Their favourite films and music show up their generational differences. Trump is rooted in the 1970s and before. He likes Mafia movies such as The Godfather and Goodfellas as well as Citizen Kane, The Good the Bad and The Ugly, and Gone with the Wind. At his rallies, he goes for mainstream rock music from the last century.
Harris chose the 1992 court room rom-com My Cousin Vinnie as her favourite movie. She also has an impressive knowledge of super hero franchises, especially Black Panther. She chose Beyoncé’s Freedom as her campaign anthem. From Beyoncé to Arnold Schwarzenegger, Harris has her pick of endorsements from most showbusiness celebrities. Trump must make do with Roseanne Barr and crustier male stars such as Hulk Hogan, Mel Gibson and Jon Voight.
Trump comes from the East Coast and owns golf courses across the Atlantic in Scotland. Even though he has decamped to Florida - the New Yorker’s retirement playground - Trump, the suburban New Yorker, regards Manhattan as the centre of the universe. That is why, in his final run for the presidency, he held a rally in Madison Square Garden, even though he stands little chance of winning New York State.
Trump’s businesses have gone bankrupt numerous times, but he regards himself as a king capitalist and grand master of “The Art of the Deal”, the title of his ghosted best-selling book. He takes credit for forcing European members to pay more into NATO by threatening to pull the US out of the defence organisation. If elected he says he will broker a deal between Putin and Zelensky.

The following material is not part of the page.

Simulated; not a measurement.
{"pair": "Ne–Pt", "atomic_numbers": [10, 78], "series": ["Short-range repulsion between Ne and another atom", "Short-range repulsion between Pt and another atom"], "about": "The energy of two neutral atoms as they're pushed together, over that of the separate atoms in the same method. It sets how an ion scatters and slows in plasma etching, sputtering and implantation. Each value is that of the lowest electronic state found with the nuclei at rest. A real collision can be too fast to stay in that state, and can eject electrons, and in a solid the neighbours change the last few eV.", "method": "All-electron calculations in PySCF, spin-unrestricted, with scalar relativity (spin-free X2C), Gaussian nuclei, density fitting and no spin–orbit coupling. The basis is Dyall's uncontracted all-electron triple-zeta one, to which we added even-tempered diffuse functions, and d and f functions in its gaps. It has no counterpoise correction. Of the functionals, r²SCAN is the main one, and only ωB97M-V has a term for dispersion.", "search": "At each distance r²SCAN searched the spins and the numbers of filled σ, π, δ and φ orbitals, in the like double-zeta basis, with real orbitals and the symmetry C2v. It moved one electron at a time, tried the neighbouring distances' configurations and orbitals, and tried opposite spins on the two atoms. The other methods ranked up to twelve of its configurations within 2 eV of its lowest, in that basis. Its own lowest few and each of theirs were then run in the triple-zeta basis, where each method gives its lowest. They all start from r²SCAN's orbitals, so they can miss a state that it puts higher or lacks, as where Hartree–Fock would part the two spins further, or slide into another of the same symmetry. For each free atom, up to eight within 2 eV were run in every method. A d-block atom was also run from every high-spin filling of its s and d orbitals, and of their hybrids. Under about 100 eV, Hartree–Fock then made a like search of its own for the pair, and gives the lower of its two results. MP2 and CCSD(T) weren't run on that search's states.", "correlated_methods": "CCSD(T) is unrestricted MP2 in the triple-zeta basis, plus the difference between CCSD(T) and MP2 in the double-zeta one, without its highest empty orbitals. For the pair it's the lowest over the configurations that are lowest in r²SCAN, ωB97M-V or MP2. A run with an amplitude over 0.6 has broken down, and isn't counted, for the pair or for an atom. CCSD(T) also needs the same Hartree–Fock determinant in both bases. So under 100 eV it isn't given where a jump in the difference between their MP2 correlation energies suggests otherwise, as at about 0.2% of points. MP2 and CCSD(T) correlate the outer 40 of the 88 electrons, and are given only at distances where a gap still lies between those and the rest. In MP2 tests of four heavy pairs that freeze shallow shells, that raised the repulsion by up to 4% at 20 to 110 eV, and by up to 16% at a few eV.", "formulas": "ZBL, Kr–C and Molière aren't calculations of this pair. They're the general screened Coulomb formulas that simulators of sputtering and implantation use, with the last two on Firsov's screening length, as in SDTrimSP's manual (Mutzke et al., report IPP 2019-02).", "numerical_checks": "A sample of 87 pairs was searched again, about twice as widely. Atoms with open d shells are the hardest to search, and there is one such atom in 38 of those pairs, and two in 13. Of the sample's 1810 distances, the second search was over 0.05 eV lower at 5 (at worst by 0.08 eV, for Mg–La at 2.2 Å, or 4% of its energy of 2.11 eV), and the first at 4 (at worst by 0.12 eV, for Br–Zr at 2 Å, or 7.1% of its energy of -1.67 eV). At 24 test geometries of 12 pairs, a much finer grid, exact integrals on the same density, and dropping fewer nearly dependent functions each moved r²SCAN's repulsion by at most 0.004 eV, and at most 0.7%.", "lab_check": "This sort of pair hasn't been checked against measurements, which we have only for pairs of noble gases. Pairs of noble gases missed our check against 26 curves of 14 pairs, which were fitted to the scattering of fast beams between 1954 and 1974, and mostly come from one review (Leonas, Sov. Phys. Usp. 15, 266 (1973)). At the middles of those curves, from 0.4 to 78 eV, r²SCAN's closest approach is off by a mean 5.4% (the mark was 5%, the signed mean is +3.7% and the worst 13%), CCSD(T)'s by 5.4% and the ZBL formula's by 9.7%. In its changes between pairs, of a mean 0.61 Å, r²SCAN is off by 21% (the mark was a third), with the right sign in 219 of the 222 over 0.1 Å.", "doubts": ["All the methods lack spin–orbit coupling, which is strong in Pt. In rough tests of six pairs with W, Pt, Pb or Bi (smeared r²SCAN without spin, in the double-zeta basis), it raised the repulsion by 8 to 48% at 2 to 5 eV, and moved it by up to 5% near 35 eV, and by at most 0.6% over 200 eV. So the last few eV are probably too low, and the free atom's spin needn't be the real one's."], "free_atoms_in_r²SCAN": {"Ne": {"spin": 0, "highest_filled_level_eV": -13.97}, "Pt": {"spin": 2, "highest_filled_level_eV": -5.54}}, "energies_eV": [{"distance_Å": 0.25, "r²SCAN": 7472.4, "LDA": 7460.8, "PBE0": 7470.9, "ωB97M-V": 7473.3, "Hartree–Fock": 7476.0, "ZBL": 8135.2, "Kr–C": 7602.0, "Molière": 7659.0}, {"distance_Å": 0.3, "r²SCAN": 4778.8, "LDA": 4770.1, "PBE0": 4777.3, "ωB97M-V": 4779.1, "Hartree–Fock": 4779.3, "MP2": 4774.9, "CCSD(T)": 4776.2, "ZBL": 5273.4, "Kr–C": 4927.3, "Molière": 5156.4}, {"distance_Å": 0.35, "r²SCAN": 3198.4, "LDA": 3190.8, "PBE0": 3197.2, "ωB97M-V": 3198.6, "Hartree–Fock": 3198.8, "MP2": 3194.2, "CCSD(T)": 3195.5, "ZBL": 3568.1, "Kr–C": 3327.1, "Molière": 3631.9}, {"distance_Å": 0.4, "r²SCAN": 2229.2, "LDA": 2222.2, "PBE0": 2228.2, "ωB97M-V": 2229.4, "Hartree–Fock": 2230.2, "MP2": 2225.6, "CCSD(T)": 2226.7, "ZBL": 2496.5, "Kr–C": 2318.2, "Molière": 2640.0}, {"distance_Å": 0.45, "r²SCAN": 1597.5, "LDA": 1591.1, "PBE0": 1596.6, "ωB97M-V": 1597.7, "Hartree–Fock": 1598.9, "MP2": 1594.5, "CCSD(T)": 1595.3, "ZBL": 1794.5, "Kr–C": 1656.6, "Molière": 1962.8}, {"distance_Å": 0.5, "r²SCAN": 1162.2, "LDA": 1156.6, "PBE0": 1161.4, "ωB97M-V": 1162.4, "Hartree–Fock": 1163.4, "MP2": 1159.5, "CCSD(T)": 1160.1, "ZBL": 1318.6, "Kr–C": 1208.8, "Molière": 1483.9}, {"distance_Å": 0.6, "r²SCAN": 636.5, "LDA": 632.1, "PBE0": 635.8, "ωB97M-V": 636.5, "Hartree–Fock": 636.9, "MP2": 634.1, "CCSD(T)": 634.4, "ZBL": 749.9, "Kr–C": 677.1, "Molière": 878.4}, {"distance_Å": 0.7, "r²SCAN": 368.4, "LDA": 364.4, "PBE0": 367.9, "ωB97M-V": 368.2, "Hartree–Fock": 369.2, "MP2": 367.1, "CCSD(T)": 366.8, "ZBL": 449.3, "Kr–C": 399.6, "Molière": 537.0}, {"distance_Å": 0.8, "r²SCAN": 223.0, "LDA": 219.5, "PBE0": 222.8, "ωB97M-V": 223.1, "Hartree–Fock": 224.5, "MP2": 223.0, "CCSD(T)": 222.6, "ZBL": 279.9, "Kr–C": 245.2, "Molière": 335.7}, {"distance_Å": 0.9, "r²SCAN": 138.5, "LDA": 135.4, "PBE0": 138.4, "ωB97M-V": 138.7, "Hartree–Fock": 141.5, "MP2": 137.5, "CCSD(T)": 138.3, "ZBL": 179.6, "Kr–C": 154.9, "Molière": 213.3}, {"distance_Å": 1.0, "r²SCAN": 86.3, "LDA": 83.67, "PBE0": 86.29, "ωB97M-V": 86.7, "Hartree–Fock": 89.22, "MP2": 85.7, "CCSD(T)": 86.39, "ZBL": 118.2, "Kr–C": 100.0, "Molière": 137.2}, {"distance_Å": 1.1, "r²SCAN": 53.36, "LDA": 51.17, "PBE0": 53.43, "ωB97M-V": 53.82, "Hartree–Fock": 55.98, "MP2": 52.92, "CCSD(T)": 53.5, "ZBL": 79.39, "Kr–C": 65.7, "Molière": 89.18}, {"distance_Å": 1.2, "r²SCAN": 32.66, "LDA": 30.84, "PBE0": 32.8, "ωB97M-V": 33.12, "Hartree–Fock": 34.98, "MP2": 32.31, "CCSD(T)": 32.77, "ZBL": 54.33, "Kr–C": 43.71, "Molière": 58.45}, {"distance_Å": 1.3, "r²SCAN": 19.83, "LDA": 18.32, "PBE0": 20.02, "ωB97M-V": 20.26, "Hartree–Fock": 21.9, "MP2": 19.54, "CCSD(T)": 19.91, "ZBL": 37.8, "Kr–C": 29.37, "Molière": 38.57}, {"distance_Å": 1.4, "r²SCAN": 12.01, "LDA": 10.74, "PBE0": 12.23, "ωB97M-V": 12.39, "Hartree–Fock": 13.88, "MP2": 11.75, "CCSD(T)": 12.06, "ZBL": 26.71, "Kr–C": 19.9, "Molière": 25.61}, {"distance_Å": 1.5, "r²SCAN": 7.315, "LDA": 6.227, "PBE0": 7.543, "ωB97M-V": 7.617, "Hartree–Fock": 9.022, "MP2": 7.052, "CCSD(T)": 7.337, "ZBL": 19.14, "Kr–C": 13.57, "Molière": 17.09}, {"distance_Å": 1.6, "r²SCAN": 4.532, "LDA": 3.587, "PBE0": 4.752, "ωB97M-V": 4.747, "Hartree–Fock": 6.095, "MP2": 4.247, "CCSD(T)": 4.52, "ZBL": 13.9, "Kr–C": 9.303, "Molière": 11.45}, {"distance_Å": 1.8, "r²SCAN": 1.971, "LDA": 1.216, "PBE0": 2.129, "ωB97M-V": 1.988, "Hartree–Fock": 2.962, "MP2": 1.613, "CCSD(T)": 1.855, "ZBL": 7.58, "Kr–C": 4.431, "Molière": 5.204}, {"distance_Å": 2.0, "r²SCAN": 1.011, "LDA": 0.499, "PBE0": 1.143, "ωB97M-V": 0.973, "Hartree–Fock": 1.419, "MP2": 0.764, "CCSD(T)": 0.92, "ZBL": 4.301, "Kr–C": 2.139, "Molière": 2.394}, {"distance_Å": 2.2, "r²SCAN": 0.419, "LDA": 0.19, "PBE0": 0.524, "ωB97M-V": 0.493, "Hartree–Fock": 0.738, "MP2": 0.525, "CCSD(T)": 0.518, "ZBL": 2.518, "Kr–C": 1.044, "Molière": 1.113}, {"distance_Å": 2.4, "r²SCAN": 0.171, "LDA": 0.014, "PBE0": 0.248, "ωB97M-V": 0.223, "Hartree–Fock": 0.411, "MP2": 0.245, "CCSD(T)": 0.243, "ZBL": 1.512, "Kr–C": 0.514, "Molière": 0.521}, {"distance_Å": 2.6, "r²SCAN": 0.066, "LDA": -0.041, "PBE0": 0.117, "ωB97M-V": 0.105, "Hartree–Fock": 0.239, "MP2": 0.111, "CCSD(T)": 0.113, "ZBL": 0.925, "Kr–C": 0.255, "Molière": 0.246}, {"distance_Å": 2.8, "r²SCAN": 0.023, "LDA": -0.05, "PBE0": 0.053, "ωB97M-V": 0.054,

Harris is from the Pacific West Coast. She has built her career as an elected official in the public sector. She was an attorney and prosecutor in San Francisco before being elected to Washington DC as US Senator for California. She has formed close ties going back decades with California’s prominent political dynasties including the Pelosis and the Newsoms. As a young woman, she had a relationship with Willie Brown, an African American power broker thirty years her senior. Her experience was domestic until she served as a member of the Senate Intelligence Committee. As Biden’s vice president, she has travelled widely, including to the UK. Her national security advisor Philip H Gordon is a European specialist and staunch supporter of aid to Ukraine.
In spite of the deep polarisation of the American electorate, the two candidates perhaps come closest to each other in economic policy. Both would cut taxes and increase borrowing. Like Joe Biden, Harris would keep some of the tariffs on China introduced last time by Trump, but she would not increase them as he intends. Their tax breaks would be aimed at different sections of the economy.
Both say they would tighten border security against illegal migration but only Trump says he would use the military to enforce mass deportations.
The sharpest division is over women’s health rights. Harris plans to restore the nationwide right to abortion and birth control. Trump appointed the US Supreme Court which abolished it and says decisions about abortion rights should be left to the states.
Trump has repeatedly listed the “enemies within” who he plans to persecute if he is re-elected. Harris says she wants to be a president for all Americans who should fear her "unstable, unhinged and unchecked” opponent.
When she was a prosecutor in California, Harris risked her career by refusing to ask for the death penalty for a cop killer. Trump took out full pay advertisements demanding the execution of the Central Park Five, who turned out to be innocent. One of his final acts as president was to speed up the killing of those on Federal death row.
Donald Trump or Kamala Harris? Americans face their starkest choice since the Civil War ever in this election.